The suspects appeared before Chief magistrate Francis Wandayi at the Milimani Law Court to face at least 12 counts, among them commission of a terrorism act, being in possession of stolen items and being in the country illegally.
A third suspect, Liban Omar who was acquitted of the charges, was abducted as he left police custody minutes after securing his freedom.
Andayi said that he found no defect in the charges against the third suspect as brought forth by the prosecution. "The irregularities in the process of issuing ID cards cannot be blamed on the third person.

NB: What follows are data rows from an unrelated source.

{"compound": "Fe-Ni-Zn compound FeNiZn2", "space_group": "P4/mmm", "system": "(1 1 0) surface plane, 7.4-Å-thick slab", "method": "DFT-LDA", "work function [eV]": 4.18}
{"compound": "sodium chromium fluoride Na2CrF4", "space_group": "P2_1/c", "system": "(0 1 0) surface plane, 14.0-Å-thick slab", "method": "vdW-DF-C09", "largest spin moment on one atom [μB]": 3.679}
{"compound": "yttrium platinum silicide Y2PtSi", "system": "(001) slab, ≈7-Å-thick layer with the outermost Y substituted by Sc, indices in the ordered crystal's lattice basis", "method": "r²SCAN", "density of states within about 0.2 eV of the Fermi level [states/eV per atom]": 0.377}
{"compound": "Mg4Zr4PdAu3In4", "space_group": "P-43m", "method": "r²SCAN", "reflectance at 589 nm [%]": 43.19, "refractive index at 589 nm": 2.974, "extinction coefficient at 589 nm": 2.269, "refractive index at 193 nm": 1.325, "extinction coefficient at 193 nm": 2.600}
{"compound": "ScSbS3", "space_group": "C2/m", "method": "rev-vdW-DF2", "hole mass (harmonic mean over directions) [m_e]": 0.872}
{"compound": "Hf2Zr2Nb3N7", "space_group": "C2/m", "system": "(001) surface, 14.0 Å film", "method": "HSE", "work function [eV]": 2.49}
{"compound": "antifluorite Mg2Ge", "space_group": "Fm-3m", "system": "(111) surface, 3.7 Å film", "experimental value": "bulk Mg2Ge (antifluorite, Fm-3m): smallest direct gap = 1.64 eV (E0 transition at k = 0, tentative assignment, electroreflectance)", "method": "HSE06@PBE", "calculated smallest direct gap [eV]": 1.216}
{"compound": "TiCoP", "space_group": "Pnma", "system": "(001) surface, 10.2 Å film", "method": "HSE", "remark": "doubtful: it includes the strain energy of another functional's geometry", "surface energy [J/m2]": 2.99}
{"compound": "D0a AlCu3", "system": "substitutional Na on the Al site, 12.5% Na-doped", "method": "HSE12", "density of states within about 0.4 eV of the Fermi level [states/eV per atom]": 0.231}
{"compound": "Nb-Ni compound NbNi2", "space_group": "I4/mmm", "system": "(0 0 1) surface plane, 15.6-Å-thick slab", "method": "MACE-MPA-0 (machine-learned potential)", "surface energy [J/m2]": 2.31}
{"compound": "Ir-Co-Al compound Ir5CoAl4", "system": "(110) slab, approximately 8 Å thick, with Rh on the outermost Co sites", "method": "HSE", "density of states within about 0.2 eV of the Fermi level [states/eV per atom]": 0.328, "largest spin moment on one atom [μB]": 2.541}
{"compound": "Cu3PSe4", "space_group": "Pmn2_1", "system": "substitutional Te on the P site, sublattice concentration 1/4", "method": "HSE", "remark": "doubtful: it includes the strain energy of another functional's geometry", "substitution energy [eV]": 1.92}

| formula | space group | functional | result |
|---|---|---|---|
| CrFe3Co8 | Cm | MACE-MPA-0 (machine-learned potential) | shear modulus (Hill average) 66.27 GPa; Young's modulus (Hill average) 174.8 GPa; highest zone-centre vibration of the computed cell 232.9 cm⁻¹; Poisson's ratio (Hill average) 0.319; longitudinal speed of sound in a polycrystal 5.393 km/s; transverse speed of sound in a polycrystal 2.779 km/s |
| Co2Pt4Ni3 | C2/m | MACE-MPA-0 (machine-learned potential) | shear modulus (Hill average) 76.33 GPa; Young's modulus (Hill average) 205.2 GPa; Poisson's ratio (Hill average) 0.344; longitudinal speed of sound in a polycrystal 4.658 km/s; transverse speed of sound in a polycrystal 2.270 km/s; elastic Debye temperature 319.8 K |
| ordered Ba0.5Sr0.5In2P2 | P2/m | PBEsol | shear modulus (Hill average) 34.00 GPa; Young's modulus (Hill average) 84.47 GPa; highest zone-centre vibration of the computed cell 305.4 cm⁻¹; energy of mixing from SrIn2P2 and BaIn2P2 in the R-3m structure 3.298 meV/atom; Poisson's ratio (Hill average) 0.242; longitudinal speed of sound in a polycrystal 4.447 km/s |
| Cs2AgCl7 | I4/mmm | PET-OMat-S (machine-learned potential) | shear modulus (Hill average) 4.23 GPa; Young's modulus (Hill average) 11.19 GPa; Poisson's ratio (Hill average) 0.323 |
| YNiAlGa | Cmc2_1 | MACE-MPA-0 (machine-learned potential) | shear modulus (Hill average) 47.19 GPa; Young's modulus (Hill average) 118.5 GPa; energy of mixing from YNiGa2 and YNiAl2 in the Cmcm structure 4.727 meV/atom; Poisson's ratio (Hill average) 0.255; longitudinal speed of sound in a polycrystal 4.987 km/s; transverse speed of sound in a polycrystal 2.859 km/s |
| ordered Sr1.5Ca0.5AuP | Cm | r²SCAN | shear modulus (Hill average) 16.56 GPa; Young's modulus (Hill average) 42.76 GPa; energy of mixing from Sr2AuP and Ca2AuP in the R3m structure 6.307 meV/atom; Poisson's ratio (Hill average) 0.291; longitudinal speed of sound in a polycrystal 3.304 km/s; transverse speed of sound in a polycrystal 1.793 km/s |
| ordered Ba0.75Ca0.25O | Pm-3m | HSE06 | shear modulus (Hill average) 42.57 GPa; Young's modulus (Hill average) 108.7 GPa; Poisson's ratio (Hill average) 0.277; longitudinal speed of sound in a polycrystal 5.028 km/s; transverse speed of sound in a polycrystal 2.793 km/s; elastic Debye temperature 343.3 K |
| LaYbS3 | Cmcm | SOGGA | shear modulus (Hill average) 39.13 GPa; Young's modulus (Hill average) 101.5 GPa; Poisson's ratio (Hill average) 0.297; longitudinal speed of sound in a polycrystal 4.754 km/s; transverse speed of sound in a polycrystal 2.554 km/s; elastic Debye temperature 300.3 K |
| Cs2Ga2AsPO | Cm | PBEsol | shear modulus (Hill average) 21.36 GPa; Young's modulus (Hill average) 52.38 GPa; highest zone-centre vibration of the computed cell 618.5 cm⁻¹; energy of mixing from Cs2Ga2As2O and Cs2Ga2P2O in the C2/m structure 3.235 meV/atom; Poisson's ratio (Hill average) 0.226; longitudinal speed of sound in a polycrystal 3.482 km/s |
| YPdBi2 | P4/nmm | PET-OMAD-S (machine-learned potential) | shear modulus (Hill average) 27.68 GPa; Young's modulus (Hill average) 73.35 GPa; elastic constant C11 107.5 GPa; elastic constant C12 55.35 GPa; elastic constant C13 50.83 GPa; elastic constant C33 100.5 GPa |
| Ti4CuGaN2 | P-6m2 | PET-OMat-S (machine-learned potential) | shear modulus (Hill average) 81.75 GPa; Young's modulus (Hill average) 206.8 GPa; elastic constant C11 270.1 GPa; elastic constant C12 82.48 GPa; elastic constant C13 91.73 GPa; elastic constant C33 247.0 GPa |
| TaAt4 | C2/m | PET-MAD-S 1.6+D3(BJ) (machine-learned potential) | shear modulus (Hill average) 6.35 GPa; Young's modulus (Hill average) 16.35 GPa; Poisson's ratio (Hill average) 0.288 |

DFT results

| crystal | system | method | remark | result |
|---|---|---|---|---|
| Mo(EtCp) adsorbed on Mo(110) | - | RPBE//rev-vdW-DF2 | the same calculation in rev-vdW-DF2 missed its lab check | ΔEf (vs. Mo(s), CH4(g), H2(g)) 8.23 eV |
| amorphous oxide with a metal composition of In:Ga:Zn = 1:4:1 | O atom (bonded to 2 Ga and 1 Zn at 1.80 to 1.97 Å), non-defective cell, melt-quench realization 2 | DFT (r2SCAN) | such values missed their lab check; a learned potential made the glass | oxygen-17 quadrupolar coupling C_Q 5.16 MHz; ηQ 0.83 |
| bixbyite In2O3 | S(O) center, N↑ − N↓ equivalent to 0 μB at q = +2 and 1 μB at q = +1 | hybrid DFT (HSE06) | one charge is never the lowest (negative U); from an extrapolated curve; such barriers missed their lab check, and real ones can be far lower | Marcus electron-capture barrier, q = +2 0.31 eV |
| H interstitial defect in amorphous InGaZnO4, cooling rate = 270 K/ps | charge -1, hydroxyl O bonded to In at 2.22 and 2.24 Å and Zn at 2.24 Å, next O at 2.32 Å from H | DFT (r2SCAN) | a learned potential made the glass; this method's wavenumbers just missed their lab check | harmonic O–H bond-stretching wavenumber 3726 cm^-1; length of the O–H bond 0.967 Å; QB(H) 0.57 e |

DFT results

When an orthorhombic W2MoSi6(001) slab (C222) (film thickness 19.8 Å) is calculated with r2SCAN+rVV10, the work function Φ is 4.23 eV.

When a (110)-oriented film of Al (ca. 7 Å thick, outermost aluminum exchanged for indium) is calculated with r²SCAN, the work function Φ is 3.97 eV.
DFT results

Q: What does LDA give for rhombohedral KAg2SbCl6 (space group R-3)?
A: The mean electron mass is 0.89 electron masses.

Task: estimate the mTASK result for tetragonal Ga4PAs2Sb (space group I-4).
Answer: mean electron mass 0.09 electron masses

Task: estimate the HSE06 result for monoclinic K2TiCl2I4 (space group C2/m) (remark: doubtful).
Answer: mean electron mass 1.61 electron masses

Task: estimate the PBEsol result for Te3SeO8 (space group C2) (remark: doubtful).
Answer: mean electron mass 0.91 electron masses

Q: What does HSE12s give for tetragonal magnesium gallium tin nitride MgGa2SnN4 (space group I-42m)?
A: The mean electron mass is 0.19 electron masses.

Task: estimate the r2SCAN result for NaLa2NbO6 (space group R3).
Answer: mean electron mass 2.63 electron masses

Task: estimate the PBEsol result for HfSeH2 (space group R3m).
Answer: mean electron mass 0.29 electron masses

Task: estimate the HSEsol result for monoclinic sodium lithium thallium bromide Na2LiTl2Br5 (space group C2/m).
Answer: mean electron mass 0.61 electron masses

Task: estimate the N12 result for trigonal cesium potassium iodide CsK2I3 (space group P-3m1).
Answer: mean electron mass 0.35 electron masses

Q: What does PBEsol give for rhombohedral Cs2Ge2O3 (space group R-3m)?
A: The mean electron mass is 0.26 electron masses.

Task: estimate the r2SCAN+SOC result for KScCdF6 (space group P312).
Answer: mean electron mass 0.71 electron masses

Task: estimate the SCAN+rVV10 result for monoclinic Sc2InAlGaN5 (space group Cm).
Answer: mean electron mass 0.58 electron masses

Q: What does r2SCAN give for Na2S3 (space group Fdd2) (remark: doubtful)?
A: The mean electron mass is 1.40 electron masses.

Q: What does r2SCAN+D4 give for monoclinic Sr2P2O7 (space group C2/m)?
A: The mean electron mass is 0.51 electron masses.

Q: What does r2SCAN give for monoclinic YHSSe (space group P21/m)?
A: The mean electron mass is 1.07 electron masses.

Q: What does r2SCAN+D3(BJ)-ATM give for rhombohedral barium lanthanum selenide Ba3La4Se9 (space group R3)?
A: The mean electron mass is 1.21 electron masses.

The accused was not at the Westgate building during the time of the attack," he ruled.
Liban Abdillahi Omar – who had been on a seven-year trial for supporting the 2013 Westgate Mall attack was leaving the Anti-Terror Police Unit (ATPU) headquarters in Upper Hill, Nairobi when he was whisked away by unidentified men, a police report said.
To date, his whereabouts remain unknown.
Again on January 15, 2019, court freed the fourth suspect-Adan Dheg, for lack ofsufficient evidence.
Chief Magistrate Francis Andayi exonerated Dheg but put Ahmed Abdi, Liban Omar and Hussein Mustafa on their defence.
“I am satisfied that the prosecution has established there is a case to answer against the three suspects, but I will acquit Adan who has no case to answer,” he ruled.
145 witnesses were produced in the course of the trial and the judgement has now been postponed at least four times, all while victims of the attack live in the hope that justice is only delayed but not denied.